2021 saw the publication into English of several novels recognized by the prize, including Sarajevo Firewood by Said Khatibi (shortlisted 2020), translated by Paul Starkey and published by Banipal Books; Aziz Mohammed’s The Critical Case of “K” (shortlisted 2018) translated by Humphrey Davies and published by Hoopoe; All the Women Inside Me by Jana Elhassan (shortlisted 2013 as Me, She and the Other Women) and Summer with the Enemy by Shahla Ujayli (shortlisted 2019), both translated by Michelle Hartman and published by Interlink Books (USA); Hot Maroc by Yassin Adnan (longlisted 2017), translated by Alexander E. Elinson and published by Syracuse University Press; The Book Smuggler by Omaima Al-Khamis (longlisted as Voyage of the Cranes in the Cities of Agate in 2019), translated by Sarah Enany and published by Hoopoe. Sarah Enany’s translation of Rasha Adly’s 2018-longlisted novel Passion (translated as The Girl with Braided Hair) has just been announced as the winner of the 2021 Saif Ghobash Banipal Prize for Arabic Literary Translation.

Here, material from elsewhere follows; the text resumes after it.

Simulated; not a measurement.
{"material": "Ccce AuSn₄(010) on Pm-3m BaSnO₃(100)", "family": "metals on semiconductors and insulators", "design": {"substrate": "BaSnO3", "film": "AuSn4", "fit": 1}, "method": "One abrupt interface between two stoichiometric slabs in vacuum, at 0 K, with the film strained to the substrate. Indices are on the axes of each space group's standard setting. Each crystal was relaxed beforehand in r²SCAN+rVV10 in VASP. The learned potential PET-MAD ranked its faces and endings, and with D3 chose the arrangement, and but for magnetic metals and some other magnets set the film's thinning and inner displacements and each slab's far face, which DFT holds as they are. r²SCAN+rVV10 in our DFT code (PAW, 480 eV, dipole correction) relaxed up to 6 Å on each side of the interface, and the same atoms of each slab alone, for up to three pairs of endings. The values are those of the pair with the highest work of separation less the cost of its two cuts, which is the potential's less what the bare slabs gain in DFT. Band edges are those of the unstrained bulk crystals in HSE06, plus any spin–orbit shift from r²SCAN in VASP, lined up by the atoms' potentials in each slab's middle, and followed to the interface along any field there.", "check_against_measurements": {"summary": "The barriers were compared with published measurements on 249 pairs, whatever face was measured and with a pair's two barriers related by its measured gap, and were 0.45 eV off for electrons and 0.53 for holes (root mean square), with the largest misses on wide gaps. Their differences between two substrates under one metal beat predicting none, though for electrons only narrowly without the gaps of over 5 eV, but those between two metals on one substrate didn't: they were 0.44 eV off against 0.38, though 70% of those measured at 0.2 eV or more had the right sign. The works were compared with those of 62 pairs, mostly from liquid drops on ceramics or glass and then raised by 28% (the median by which the solid metals' calculated surface energies exceed their liquids' measured surface tensions), and were 0.76 J/m² too high on average, most of all on nitrides, SiC and diamond, and their differences were worse than predicting none (1.04 against 0.54 J/m²). The dipole is unchecked. Where two metals' barriers were calculated to differ by 0.65 eV or more, the measured difference was typically a third of that, so a ranking of metals is the calculation's, and may not hold in real contacts. The 25 electron barriers that were calculated at 0.6 eV or less, with 1.5 eV or more for holes, were 0.5 eV too low on average. About a fifth of the library was added after this comparison: most of its magnets, ordered alloys and semimetals, every crystal of over 24 atoms, and those with Pr, Nd or a noble gas. Eleven electron barriers with those metals, seven of them Cr's, were then 0.77 eV off, or 0.43 without Cr on BN, which was 2.2 eV too low. Three more were stopped unfinished.", "properties": {"electron barrier": {"bar": "missed, with an error in a change of substrate of 0.63 eV, against a bar of 0.40 and 1.31 for predicting no change", "least_change_taken_as_resolved": "0.65 eV"}, "hole barrier": {"bar": "missed, with an error in a change of substrate of 0.80 eV, against a bar of 0.40 and 1.71 for predicting no change", "least_change_taken_as_resolved": "0.8 eV"}}, "failed": {"a barrier's change between two metals on one substrate": "an error of 0.44 eV, against a bar of 0.40 and 0.38 for predicting no change", "work of separation": "an error in a change of 1.04 J/m², against a bar of 0.45 and 0.54 for predicting no change"}}, "known_limit": "Against measurements of liquid metals on crystals with a gap, this method's works of separation did worse than predicting no change. They are those of ideal, clean faces, and can be many times the measured ones, above all on diamond, SiC and nitrides.", "warnings": ["Nothing tests how far the two crystals would react in time, or whether this interface could be grown. Other faces, endings or oxygen contents can give very different values."], "caution": "Some of these results are doubtful; see the notes after them.", "substrate": {"formula": "BaSnO3", "space_group": "Pm-3m", "lattice_lengths_A": [4.123, 4.123, 4.123], "face": "(100)", "cells_in_the_ending": 1, "outer_planes_before_relaxing": "SnO₂, BaO at 2.1 Å", "on_the_relaxed_bare_face": "each element's outermost atom lies at a depth of 0.0 Å for O, 0.0 Å for Sn and 2.0 Å for Ba", "hse06_gap_eV": 2.58, "r2scan_rvv10_gap_without_spin_orbit_coupling_eV": 1.63, "spin_orbit_coupling_included": true, "bare_ionisation_energy_eV": 6.92, "bare_electron_affinity_eV": 4.34}, "film": {"formula": "AuSn4", "space_group": "Ccce", "lattice_lengths_A": [6.533, 11.803, 6.516], "face": "(010)", "cells_in_the_ending": 1, "outer_planes_before_relaxing": "Au, Sn₄ at 1.5 Å (the cut goes through a plane of Au₂, and leaves it partly filled, with Au)", "on_the_relaxed_bare_face": "each element's outermost atom lies at a depth of 0.0 Å for Au and 0.4 Å for Sn", "note": "The lattice lengths are the unstrained crystal's, and the bare levels the strained film's.", "bare_work_function_eV": 4.34}, "fit": "2 cells of AuSn₄(010) on 5 of BaSnO₃(100), with [10-1] along [012], in 85.0 Å² and 165 atoms; the film is strained by +0.1% and −0.2% in the plane and +0.3% along its normal", "values": {"electron_barrier_eV": -0.22, "hole_barrier_eV": 2.81, "work_of_separation_J_per_m2": 0.88, "shortest_distance_across_A": 2.13, "interface_dipole_eV": 0.23}, "standard_errors": {"electron_barrier_eV": 0.22, "hole_barrier_eV": 0.22, "interface_dipole_eV": 0.22}, "definitions": {"electron_barrier_eV": "The substrate's conduction edge less the Fermi level.", "hole_barrier_eV": "The Fermi level less the substrate's valence edge.", "work_of_separation_J_per_m2": "The energy to part the interface into two relaxed slabs, with the film still strained.", "shortest_distance_across_A": "The shortest distance between an atom of the substrate and one of the film.", "interface_dipole_eV": "How far joining raises the film's levels against the substrate's, from where a common vacuum level puts them.", "standard_errors": "Rough allowances for tied endings, a field in a slab, charge in r²SCAN's bands or a semimetal's gap on the k-mesh. They aren't statistical, and leave out the method's own error."}, "search": ["the learned potential PET-MAD, with D3's dispersion, relaxed 32 placings of 2 pairs of endings, and has a work of separation of 1.02 J/m² for this one", "BaSnO₃ ends, before relaxing and in one cell of its face, in SnO₂, BaO at 2.1 Å", "AuSn₄ ends, before relaxing and in one cell of its face, in Au, Sn₄ at 1.5 Å (the cut goes through a plane of Au₂, and leaves it partly filled, with Au)"], "other_endings": ["in the same DFT with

2022 will see the publication in English of Jalal Barjas’ Notebooks of the Bookseller (winner of the 2021 prize) and The King of India by Jabbour Douaihy (shortlisted 2020), both by Interlink. Douaihy’s 2012-shortlisted novel The Vagrant will also be published by Seagull. Other titles include two shortlisted books from 2021, The Calamity of the Nobility by Amira Ghenim (Europa Editions) and The Bird Tattoo by Dunya Mikhail (US publisher Pegasus). Interlink has acquired the English-language rights for Tashari by Inaam Kachachi (shortlisted 2014), while Gallimard has secured French rights for Kachachi’s 2019-shortlisted novel The Outcast.